How Percona Toolkit divides tables into chunks
Posted in Databases on May 6, 2012
The tools we’ve redesigned in Percona Toolkit recently have moved away from a legacy technique for operating on small numbers of rows at a time, towards a more reliable and predictable method. We call the old version “chunking” and the new version “nibbling.” Many other MySQL tools I’ve seen either operate on entire tables, or use the “chunking” technique and are exposed to the problems it creates. I’ll compare the two briefly to explain the differences.
Chunking attempts to divide a table into ranges of rows of a desired size, such as 1000 rows. It does this by examining the minimum and maximum value of the primary key (or other suitable index), estimating the number of rows in the table, and dividing one by the other to create a list of boundary values. Suppose that the minimum value is 1 and the maximum is 1000000, and there are an estimated 100000 rows in the table. The chunk boundaries will fall on intervals of 10000. We can operate on 1-10000, 10001-20000, and so on.
This has a number of problems that might not be obvious at first. It practically requires a numeric, single-column index. It can (and does, in practice) create oversized chunks when values are sparse in some places and packed tightly in others. It leads to a lot of code complexity and bugs when the table’s data changes (especially if new rows are inserted) as the tool works. It has edge cases related to special values such as 0, NULL, the date ‘0000-00-00′, the beginning of the table, and the end of the table. In short, through years of experience we found that it simply doesn’t work well enough. It works in 95% of cases, but not all that well, and in a small fraction of cases it causes serious problems, such as a massively oversized chunk that interferes with other processes on the server. If you’d like more details on these types of problems, there is a lot of information in old bug reports.
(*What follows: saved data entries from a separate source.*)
Sr₂Hf₂SiCl₅ (Immm, #71), biaxially strained by +0.5% in the (010) plane | DFT-PBE (remark: doubtful) | average DOS within approximately ±0.2 eV of the Fermi level 0.248 states/eV per atom
VReS₄, freestanding sheet | DFT-r2SCAN | electron affinity χ 4.6 eV
Sn₃Ge₄C (P3m1, #156), biaxially strained by -1.5% in the (10-10) plane | GFN1-xTB (tight binding) | strain energy E_s 2.435 meV atom⁻¹ | ⟨σ_∥⟩ (tension positive) -1.232 GPa
K₃Li₃Bi₂ (P-6m2, #187) | PET-OMat-S (machine-learned potential) | lowest q = 0 optical phonon frequency ν_opt (minus sign if imaginary) -71.48 cm⁻¹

PET-OMat-S (machine-learned potential) gives BeZn2Te3 (space group Imm2) a V/N of 27 Å^3/atom.

PBEsol gives CdY2O4 (space group No. 63) a V/N of 14 Å^3/atom.

r2SCAN gives TiWZn4 (space group No. 123) a V/N of 14 Å^3/atom.

PBEsol predicts that Al2Ga2P3As (space group No. 156) has a V/N of 21 Å^3/atom.

OFR2 predicts that LaYSiSe (space group No. 160) has a V/N of 26 Å^3/atom.

AM05 predicts that GeTa2C2Sn (space group No. 119) has a V/N of 17 Å^3/atom.

In experiments on Ca2SiO4 (P21/c), the volume is 12.36 Å³/atom (diffraction). SevenNet-0 (machine-learned potential) gives calcium orthosilicate (Ca2SiO4) (space group No. 55) a V/N of 11 Å^3/atom.

HSE06+D3(BJ) gives 1T-vanadium(IV) sulfide (space group No. 164) a V/N of 16 Å^3/atom.

PET-MAD-S 1.6 (machine-learned potential) predicts that CaLa2PtN (space group P4/mmm) has a V/N of 23 Å^3/atom.

BLYP gives Li3PTeSe3 (space group No. 8) (+1.5% biaxial strain in the (100) plane) a V/N of 27 Å^3/atom.

PBEsol predicts that HfTaGe (space group I4/mmm) has a V/N of 18 Å^3/atom.

r2SCAN gives Li3NbS3Te (space group No. 160) (-2% biaxial strain in the (0001) plane) a V/N of 29 Å^3/atom.

HSE06 predicts that SrCaIr4Ge4 (space group No. 65) has a V/N of 18 Å^3/atom.

SevenNet-l3i5 (machine-learned potential) gives K4Pd2SO5 (space group Cm) a V/N of 17 Å^3/atom.

PET-OMAD-S (machine-learned potential) gives Be3HgTe4 (space group No. 215) a V/N of 25 Å^3/atom.

GFN1-xTB (tight binding) predicts that In3GaAlP5 (space group No. 8) (at 2 GPa) has a V/N of 24 Å^3/atom.

Measurements on Ge (Fd-3m) find a volume of 22.64 Å³/atom (298 K, diffraction). GFN1-xTB (tight binding) gives hexagonal-diamond germanium a V/N of 24 Å^3/atom.

r2SCAN gives Ta5Zn (space group No. 189) a V/N of 18 Å^3/atom.

optB88-vdW gives K2CdGeSe4 (space group No. 121) a V/N of 28 Å^3/atom.

PBEsol gives WRh2 (space group No. 71) a V/N of 14 Å^3/atom.

Experimentally, BaS2 (C2/c) has a volume of 29.04 Å³/atom (diffraction). LDA gives barium disulfide (BaS2) (space group No. 71) a V/N of 28 Å^3/atom.

Measurements on SnTe (Fm-3m) find a volume of 31.45 Å³/atom (diffraction). r²SCAN+rVV10 gives stannous telluride (SnTe) (space group No. 36) a V/N of 32 Å^3/atom.

Measurements on SnO2 (P42/mnm) find a volume of 11.92 Å³/atom (diffraction). r2SCAN gives tin(IV) oxide (SnO2) (space group No. 4) a V/N of 22 Å^3/atom.

PBEsol gives Ru2AgCu5 (space group No. 123) a V/N of 13 Å^3/atom.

Simulation summary

ScInS3 (space group I4_1/amd, No. 141) by r2SCAN+rVV10 -> bulk modulus 60 GPa
MgCdSn2P4 (space group I-4, No. 82), (100) surface plane by DFT-r2SCAN -> ionization energy 5.16 eV
ScAl3N4 (space group Amm2, No. 38) by r2SCANh -> computed least direct gap 4.41 eV, density 3.33 g/cm³, energy above competing phases 208 meV/atom
chalcopyrite AgInS2 by DFT-r2SCAN -> energy of formation -0.58 eV/atom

The new “nibbling” technique we are using is actually not new at all. It is something I learned before I was even involved in MySQL very much. The context is in some old blog posts I wrote about archiving and purging. The idea is to fetch a row and use that as the lower bound of the first chunk (or “nibble” – we use the terms pretty interchangeably) of rows. Then use a SELECT with a LIMIT to find the upper boundary of the nibble, as well as the lower bound of the next nibble. After processing the nibble, repeat the steps with the lower bound of the next nibble. The disadvantage of this process is that there is quite a bit of code complexity when you get multi-column indexes, with NULL-able columns adding a whole new twist to the game. However, this is long since solved, and we have a reliable and well-tested library of routines for dealing with this. In return we get predictable behavior on practically any table with an index, even if it isn’t a unique index. The only remaining edge case is when a non-unique index contains a range of identical values that is larger than the desired chunk size, but that is easily detected and handled in application-specific ways.
The result of the work we’ve been doing recently, replacing “chunking” with “nibbling” in pt-table-checksum and pt-online-schema-change, is reliable and safe nibbling behavior. This has the further benefit of allowing us to do much more sophisticated techniques, such as dynamically varying the size of each chunk of rows in response to changing conditions such as server load or varying row size and complexity. Our recent tools are designed to target a predictable query time for each nibble, rather than a specific number of rows. I am happy to report that, in extensive real-world usage, they are able to stay extremely close to the target time even as conditions vary dramatically.
 Although in theory you can operate on the first column in a multi-column index, real-world experience shows that the first column in such indexes tends to have low cardinality, thus creating enormous chunks. And although it is possible to treat date, timestamp, and some other types as numeric, in practice it is very difficult. What number corresponds to 0000-00-00? Our attempts to create algorithms that would work on non-numeric types such as character-based columns were tremendously difficult and the results were discouraging; again, in the real world it doesn’t work well.